Projects with surpluses will be evaluated in subsequent rounds not only on their own impact, but also on the broader impact they create through good capital allocation. Projects that don’t want to take on the burden of running their own grant programs can choose to park their surpluses somewhere else productive, like the Gitcoin matching pool, the Protocol Guild, or even choose to burn them!
In my opinion, these two values determined by projects before they receive funding should be kept private. If a project receives 100 tokens and donates 10, no one else should know if their values are (50, 20%) or (90, 100%).
The final step is to connect these systems.
The examples of EAS, Pokt, and Kiwi News are inspiring, but they all require setting up new projects, then applying/exchanging/transferring grant tokens to new wallets, and ultimately transferring funds to new beneficiaries.
Protocols like Drips, Allo, Superfluid, and Hypercerts provide the underlying infrastructure for more composable funding flows — now we need to connect these pipes, like this pilot project of Geo Web.
The mission of this cycle is to create a public goods funding system that really works.
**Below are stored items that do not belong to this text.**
film of WC(10-10) on Bi12GeO20(110) / r²SCAN+rVV10 (remark: this method failed a lab check: work of separation) / ideal work of separation: 0.394 J/m^2
Re on InGaAs2(110) / r²SCAN / interfacial energy per unit area (γ_int): 1.30 J/m^2
film of NbSe2(0001) on Bi2O3(010) / r²SCAN+rVV10 (remark: this method failed a lab check: work of separation) / ideal work of separation: 0.300 J/m^2
film of cubic CsPbBr3(110) on CuGaS2(101) / r²SCAN+rVV10 / ideal work of separation: 0.501 J/m^2 / shortest interfacial contact distance: 2.42 Å / interfacial dipole: -0.752 eV
La3Si/a-ZrO2 interface / r²SCAN (remark: a learned potential made the glass; this method failed a lab check: effective work function on HfO₂) / gate electrode EWF: 3.56 eV
Pnma GeSe(100) on Fdd2 Ba3P4(010) / r²SCAN+rVV10 / ideal work of separation: 0.646 J/m^2 / shortest interfacial contact distance: 2.47 Å / interfacial dipole: 1.37 eV
HfSiO4(110) on top of MgF2(100), lattice match 2 / r²SCAN+rVV10 with HSE06 band edges / valence-band edge of HfSiO4 above that of MgF2: 2.63 eV / conduction-band edge of HfSiO4 above that of MgF2: 0.284 eV
Fm-3m SrS(100) on P63/mmc MoTe2(0001) / r²SCAN+rVV10 / ideal work of separation: 0.354 J/m^2 / shortest interfacial contact distance: 3.75 Å / interfacial dipole: -0.285 eV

First-principles data

GeSbTe3 [R3m, rhombohedral], nanosheet, 2 layers / r2SCAN-L (remark: doubtful) / workfunction: 4.88 eV
FePd8 [I4/mmm], (110) surface, 11.6 Å film / r2SCAN / workfunction: 4.90 eV
HfBe2 (11-20) [P6/mmm, hexagonal], 7.5 Å film / optB86b-vdW / workfunction: 4.47 eV
AlLa2Mg (110) [P4/mmm, tetragonal], 5.3 Å film / PBEsol / workfunction: 3.27 eV
Al2Co3Mo3 (10-10) [R32, rhombohedral], 8.0 Å film / HSE06 / workfunction: 4.46 eV
Al5Zn2Ba (100) [Immm, orthorhombic], 10.6 Å film / r2SCAN+D3(BJ)+SOC / workfunction: 3.64 eV
Al5Cu2Ni2Ru (110) [P4/mmm, tetragonal], 4.2 Å film / r2SCAN / workfunction: 4.72 eV
Zr4GaSi, (101) film, about 8 Å thick (on the ordered crystal's own axes), with Sn for the outermost Ga / HSE06 / workfunction: 3.47 eV
InAuAg2 (11-20) [P3m1, trigonal], 6.0 Å film / PBEsol / workfunction: 4.33 eV
VHfTaC3 [I4mm], (110) surface, 6.6 Å film / SOGGA / workfunction: 3.48 eV
Co6W7 (10-11) [R-3m, rhombohedral], 8.1 Å film / HSE06 / workfunction: 4.73 eV
Al2ZnNiIr2Zr3 (010) [Amm2, orthorhombic], 6.1 Å film / r2SCAN / workfunction: 3.74 eV
Ir3Hf2Mg (110) [P4/mmm, tetragonal], 4.4 Å film / r2SCAN / workfunction: 4.15 eV
CdHgS2 [R-3m], (10-10) surface, 4.7 Å film / r2SCAN (remark: doubtful) / workfunction: 5.35 eV
AuIrTi4 (110) [P4/mmm, tetragonal], 4.3 Å film / mTASK / workfunction: 3.39 eV
In5NiCo4 (110) [P4/mmm, tetragonal], 4.4 Å film / r2SCAN / workfunction: 4.30 eV
InCuY4 (010) [P2_1/m, monoclinic], 10.4 Å film / LDA / workfunction: 2.15 eV
Ir4Sc5Mg (110) [P4/mmm, tetragonal], 6.6 Å film / HSE06 / workfunction: 3.95 eV
Sc3Sb2Te, film, in (010) orientation,, about 12 Å thick ({110} on the underlying cubic axes), with As for the outermost Sb / HSE03 / workfunction: 3.72 eV
Rh2Si (010) [Pnma, orthorhombic], 7.8 Å film / PBEsol / workfunction: 4.91 eV
Zr3NO [R-3], (0001) surface, 20.8 Å film / PBEsol / workfunction: 4.11 eV
Pd2Pt7 (0001) [P-31m, trigonal], 20.3 Å film / r2SCAN+rVV10 / workfunction: 5.82 eV
Zr8Au [I4/mmm], (001) surface, 4.2 Å film / HSEsol / workfunction: 3.69 eV
BiMgCa, film, in (100) orientation,, about 9 Å thick (on the ordered crystal's own axes), with La for the outermost Ca / HSE06 / workfunction: 3.15 eV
Computed values

crystal; space group; method; calculated band gap [eV]
ordered Cd₀.₂Zn₀.₈Se₀.₈S₀.₂; Imm2; GW (G0W0 from r2SCAN); 2.57
CdCrBaH₆; P6̄m2; r2SCAN; 0.00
formula	case	functional	remark	axial hyperfine parameter b of ⁹¹Zr (defined by A∥ = a + 2b) [MHz]
monoclinic zirconium dioxide	O self-interstitial (O(i)), charge +1, spin 1/2, about C1 symmetry, nucleus: Zr with 8 O at 2.05 to 2.79 Å, 2.79 Å from the atom with the most spin	HSE06	this charge is never the stable one; the isotropic part lacks core polarization	-2.06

Then we start to promote it
In crypto, we are still in the stage of experimenting with various mechanisms to decide which projects to fund and allocate funds. Compared with decentralized finance (DeFi), the infrastructure of public goods funding is still immature, less composable, and less battle-tested.
To get this beyond the experimental stage and to scale, we need to solve two problems:
1. Measurement to prove that these mechanisms not only work, but that they work better than traditional public goods funding models (see this post [1] for why this is an important problem worth working on, and another post [2] for an analysis of Gitcoin’s long-term impact);
2. Explicit commitments: Explicit commitments about how “profits” or surplus funds flow to external circles.
In venture capital, there is always an investor behind the investor—ultimately, this could be your grandmother (or, more accurately, all of our grandmothers). Each of these investors is incentivized to allocate capital efficiently so that they can be trusted to control more capital allocations in the future.
For public goods, there is always a group of closely related actors that you rely on, both upstream and downstream of your work. But there is currently no commitment to share this surplus with these entities. Until such commitments become the norm, it will be difficult for public goods funding to scale beyond our immediate circle.
We haven’t yet reached a stage where we are better than the traditional model (image from the Gitcoin whitepaper)
I don’t think it’s enough to just promise “we’ll fund these projects when we reach a certain scale.” It’s too easy to move the goalposts. Instead, these commitments need to be established early and baked into the funding mechanisms and grant programs that are built as foundational elements.
I don’t think it’s reasonable to expect the coffers of a few whales to fund everything. This is the water tower model we have in traditional governments and large foundations.
But if we are small, the more we make explicit commitments to fund our dependencies, the more we demonstrate that there is indeed a market for public goods, thereby expanding the total addressable market (TAM) and changing incentives.
Only then can we have something truly scalable that can gather its own momentum and create the "diverse, civilization-scale public goods funding infrastructure" we dream of.